Here in South Africa, as in a few other faux-democracies, the sale of cigarettes and alcohol were banned.  Our intrepid leaders had no confidence in our ability to handle our opioids with the tough times they had planned! The banks in their benevolence said ‘We know you’re not allowed to work so we’ll give you a little discount but sell your children if you must!  Bills, like time, wait for no one.’  The mathematics of calculating how many face masks to knit at breakneck speed and sell to pay the mortgage is all the more stressful without a drink to steady your hand…
Some good fortune came quite timeous one day as the lack of nicotine and ethanol in my veins reached critical levels.  I had been prowling the house with shaky hands and twitching eyes, looking for something to drink, sniff or smoke.  I had started a near full-blown revolt in our local shop when the lady with the hand sanitiser refused, even though I initially asked politely, to spray the bottle into my mouth!   I still have no idea why Dayle had opened the cistern of the toilet that day.  We hadn’t had to drink from there since the days we moved in!  Nonetheless, she appeared from the bathroom, smiling and in her hand a full bottle of Gin!  My stoic resolve and naturally calm demeanour, the only things stopping me from dive-tackling her across the table and pouring the fiery elixir down my throat!   The sagely hero who had had the foresight to store such a special thing in such a clever place, obviously knowing of the hard times that were to come, has still not been found.  Needless to say, the lids of every toilet cistern in the neighbourhood were consequently ripped from its place with wild abandon, oft’ times while they were still in use.  Desperate times as they say, call for desperate measures. 
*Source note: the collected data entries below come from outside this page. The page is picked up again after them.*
Surrogate-model predictions

Crystal & System & Method & Binding energy (positive if they attract) (Ru_C(0) + vanadium_i(0) → Ru_C–vanadium_i(0)) [eV] \\
\hline
4H-SiC & defect pair of a vanadium interstitial and a ruthenium-on-carbon substitution & surrogate HSE06 & 1.92 \\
Approximate values: calculated results with some random noise added.

With exchange and correlation described by approximate HSE06, the energy relative to the main interface site (in place of Ga, in the interior of Al0.5Ga0.5As) for the Ge-on-Al or Ge-on-Ga substitutional defect at the interface of Al0.5Ga0.5As on (001) GaAs (impurity sheet density 1.56×10¹⁴ cm⁻²) is about 0.02 eV.
If you need the energy relative to the main interface site (as an interstitial, in the interface) for In0.25Ga0.75As on GaAs(001) with H incorporated interstitially at the interface (impurity sheet density 1.56×10¹⁴ cm⁻²), approximate r²SCAN gives about 0.0 eV.
Result for Ge on (001)-oriented Si0.25Ge0.75 with Ga occupying Ge or Si lattice sites at the interface (impurity sheet density 1.59×10¹⁴ cm⁻²) (remark: the alloy is an ordered stand-in), approximate HSE06 level, energy relative to the main interface site (in place of Ge, in the second atomic layer of Ge): about 0.04 eV.
When interstitial copper at the interface of GaAs grown on (110)-oriented germanium (impurity sheet density 1.46×10¹⁴ cm⁻²) (remark: another sort of site lies lower) is treated with approximate r²SCAN, the energy relative to the main interface site (in place of Ge, in the first atomic layer of Ge) is about -0.55 eV.
Note on the Fe-on-Al or Fe-on-Ga substitutional defect at the interface of Al0.25Ga0.75N on (0001) GaN (impurity sheet density 2.85×10¹⁴ cm⁻²): energy relative to the main interface site (in place of Ga, in the interior of GaN) with approximate HSE06 is 0.05 eV.
As for interstitial Na at the Si/Si0.75Ge0.25(001) interface (impurity sheet density 1.66×10¹⁴ cm⁻²) (remark: the alloy is an ordered stand-in), the energy relative to the main interface site (as an interstitial, in the interior of Si) with approximate HSE06 comes out at 0.20 eV.
Using approximate HSE06, we find that the energy relative to the main interface site (in place of N, in the fourth atomic layer of GaN) for S_N at the AlN/GaN(0001) interface (impurity sheet density 2.85×10¹⁴ cm⁻²) is -0.01 eV.
The energy relative to the main interface site (in place of Ge, in the interior of Ge) for Tl substituting for Ge at the interface between GaAs and the Ge(001) substrate (impurity sheet density 1.55×10¹⁴ cm⁻²), according to approximate r²SCAN, is 0.56 eV.
We consider Mg substituting for Ge or Si at the Ge/Si(001) heterointerface (impurity sheet density 1.69×10¹⁴ cm⁻²), for which the approximate r²SCAN energy relative to the main interface site (in place of Si, in the interior of Si) is about 1.00 eV.
For Tl in place of Ge or Si at the interface of Ge on Si(110) (1.59×10¹⁴ per cm²), the energy relative to the main interface site (in place of Ge, in the first atomic layer of Ge) expected from approximate r²SCAN is 0.0 eV.
If you need the energy relative to the main interface site (in place of Si, in the second atomic layer of Si0.5Ge0.5) for the Si0.5Ge0.5/Si(111) heterojunction with Tl on an interfacial Ge or Si site (impurity sheet density 1.95×10¹⁴ cm⁻²) (remark: the alloy is an ordered stand-in), approximate HSE06 gives 0.0 eV.
We report the approximate HSE06 energy relative to the main interface site (in place of P, in the second atomic layer of In0.5Ga0.5P) for the O-on-As or O-on-P substitutional defect at the interface of In0.5Ga0.5P on (001) GaAs (impurity sheet density 1.56×10¹⁴ cm⁻²) as about -0.05 eV.
Modelling Zn in place of Al or Ga at the interface of AlAs on GaAs(001) (1.56×10¹⁴ per cm²) with approximate r²SCAN, one finds that the energy relative to the main interface site (in place of Al, in the interior of AlAs) is 0.24 eV.
Within approximate HSE06, the energy relative to the main interface site (in place of As, in the first atomic layer of In0.25Ga0.75As) for O_As at the In0.25Ga0.75As/GaAs(001) interface (impurity sheet density 1.56×10¹⁴ cm⁻²) comes to 0.00 eV.
Surrogate-model predictions

According to ML-DFT-HSE06, sodium at an interstitial site paired with aluminum-site germanium in sapphire (aluminium oxide) (remark: shallow levels aren't counted) has a transition level below conduction band (+2/0) of 3.11 eV. According to surrogate DFT-HSE06, interstitial oxygen paired with gallium-site sodium in beta-gallia (remark: shallow levels aren't counted) has a transition level below conduction band (+2/+1) of 3.57 eV. At the estimated DFT-HSE06 level, copper at an interstitial site paired with a missing oxygen atom in zirconium orthosilicate in I41/amd, tetragonal (remark: shallow levels aren't counted) shows a transition level below conduction band (+3/+1) of 3.73 eV. At the ML-estimated DFT-HSE06 level, P on O's site next to S on O's site in alpha-quartz SiO2 in P3221 (remark: shallow levels aren't counted) shows a transition level below conduction band (+3/+2) of 7.14 eV. At the ML-predicted DFT-HSE06 level, Li on B's site next to a vacancy of N in BN in F-43m (remark: shallow levels aren't counted) shows a transition level below conduction band (0/-1) of 3.98 eV. At the ML-predicted DFT-HSE06 level, nitrogen at an interstitial site paired with yttrium-site molybdenum in cubic yttrium(III) oxide (remark: shallow levels aren't counted) shows a transition level below conduction band (-1/-2) of 1.51 eV. At the ML-estimated DFT-HSE06 level, Ga on O's site next to Zn on Zr's site in monoclinic ZrO2 in P21/c (remark: shallow levels aren't counted) shows a transition level below conduction band (+3/+1) of 2.8 eV. At the estimated DFT-HSE06 level, potassium at an interstitial site paired with phosphorus on a lattice site in diamond (carbon) (remark: shallow levels aren't counted) shows a transition level below conduction band (+2/+1) of 1.96 eV. According to ML-DFT-HSE06, a missing oxygen atom paired with beryllium-site titanium in α-beryllia (remark: shallow levels aren't counted) has a transition level below conduction band (+2/+1) of 5.7 eV. According to ML-predicted DFT-HSE06, germanium-site yttrium paired with oxygen-site fluorine in rutile germanium oxide (remark: shallow levels aren't counted) has a transition level below conduction band (+1/0) of 3.41 eV. At the estimated DFT-HSE06 level, a missing hafnium atom paired with hafnium-site arsenic in monoclinic hafnium dioxide in P21/c, monoclinic (remark: shallow levels aren't counted) shows a transition level below conduction band (-3/-5) of 1.48 eV. According to ML-DFT-HSE06, titanium-site silicon paired with strontium-site silicon in tetragonal strontium titanium oxide (remark: shallow levels aren't counted) has a transition level below conduction band (+2/0) of 0.33 eV.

These calculated values have been blurred a little, so none is exact.

Approximate r²SCAN segregation energy at the deepest site for Li in Pd at 800 K: -0.2 eV.
Turning to the Si impurity in HCP Co at T = 850 K, the approximate r²SCAN segregation energy at the deepest site amounts to -0.4 eV.
This section concerns Br in Ir at 400 K, whose segregation energy at the deepest site in approximate r²SCAN is about -2.41 eV.
The approximate r²SCAN data give the segregation energy at the deepest site for Te in Pd at 700 K as -0.95 eV.

Estimated by a model fitted to DFT

Crystal & Method & Ideal work of separation [J/m²] \\
\hline
P63/mmc Ru(0001) on P-421c Pd4S(110) & ML-predicted r2SCAN+rVV10 & 4.22 \\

These calculated values have been blurred a little, so none is exact

wurtzite AlN (P63mc), Hf on Al's site next to Zr on Al's site | approximate HSE06 | E_b (Hf_Al× + Zr_Al′ → (Hf_Al–Zr_Al)′, positive if bound): 1.54 eV
monoclinic HfO2 (P21/c), defect pair of indium substituting for hafnium and strontium substituting for hafnium | approximate HSE06 (remark: the host may rearrange around In_Hf–Sr_Hf(0); the host may rearrange around In_Hf–Sr_Hf(-1)) | ε(0/-1) − E_v: 0.69 eV
θ-Al2O3, migration of the vanadium interstitial, charge state +3, unpaired electrons: 2 | approximate r2SCAN | E_mig along [0 1 0]: 0.77 eV
4H-SiC, defect pair of chlorine substituting for carbon and titanium substituting for silicon | approximate HSE06 | E_b (Cl_C× + Ti_Si× → (Cl_C–Ti_Si)×, positive if bound): 1.43 eV
m-ZrO2, defect pair of germanium substituting for zirconium and a vacant zirconium site | approximate HSE06 (remark: Ge_Zr–v_Zr(-4) may not be converged; v_Zr can rearrange into a lower defect) | E_b (E_F = E_v + E_g/2, positive if bound): 0.5 eV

Surrogate-model predictions

* HfO2 (hafnium oxide) (Pca2_1, orthorhombic), nearest-neighbor Lu_Hf–Sr_Hf pair: ML-predicted hybrid DFT (HSE06) (remark: shallow levels aren't counted) (-1/-3) defect level above the top of the valence band 1.45 eV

Estimates for ideal, clean interfaces

* hexagonal PtSn(10-10)/cubic ZnS(100) interface: ML-r2SCAN+rVV10 (remark: this method failed a lab check: work of separation) W_sep 1.2 J/m²
* bcc W(110)/cubic Ba2MgWO6(100) interface: ML-r2SCAN+rVV10 (remark: this method failed a lab check: work of separation) W_sep 2.1 J/m²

As the search for drugs and booze became more feral and futile, my hand began to steady again.  My wet brain became clear once more, my thoughts lucid and coherent.  Apart from the one time an elderly neighbour was spotted brazenly walking around her garden with a beer in her hand.  Suffice it to say I left her on a soft patch of clovers after I choked her out and raided her house for the rest of her ‘survival cache’. It occurred to me then, as she gargled and her eyes glazed over, how terribly unprepared we are, for times of true suffering and scarcity.  I mused at the idea of being a family on the rearguard of Poland during World War 2.  When instead of trading cigarettes and alcohol on the black market, we claw at each other over a few potatoes…
I hope you can discern the tongue-in-cheek humour by now and I thank you for reading.  All jokes aside, living sustainably may very soon be much more than just a fashionable holiday.  We all have traded old skills for cheap comforts.  When the commodity systems around us start failing us, it’s time to get back in the kitchen and back in the garden.  Here in Hogsback it was easy to see that community and connectedness are the bastions of resilience.  It makes me feel good to know that during tough times, people will help each other.  Even if only to make their own suffering more bearable.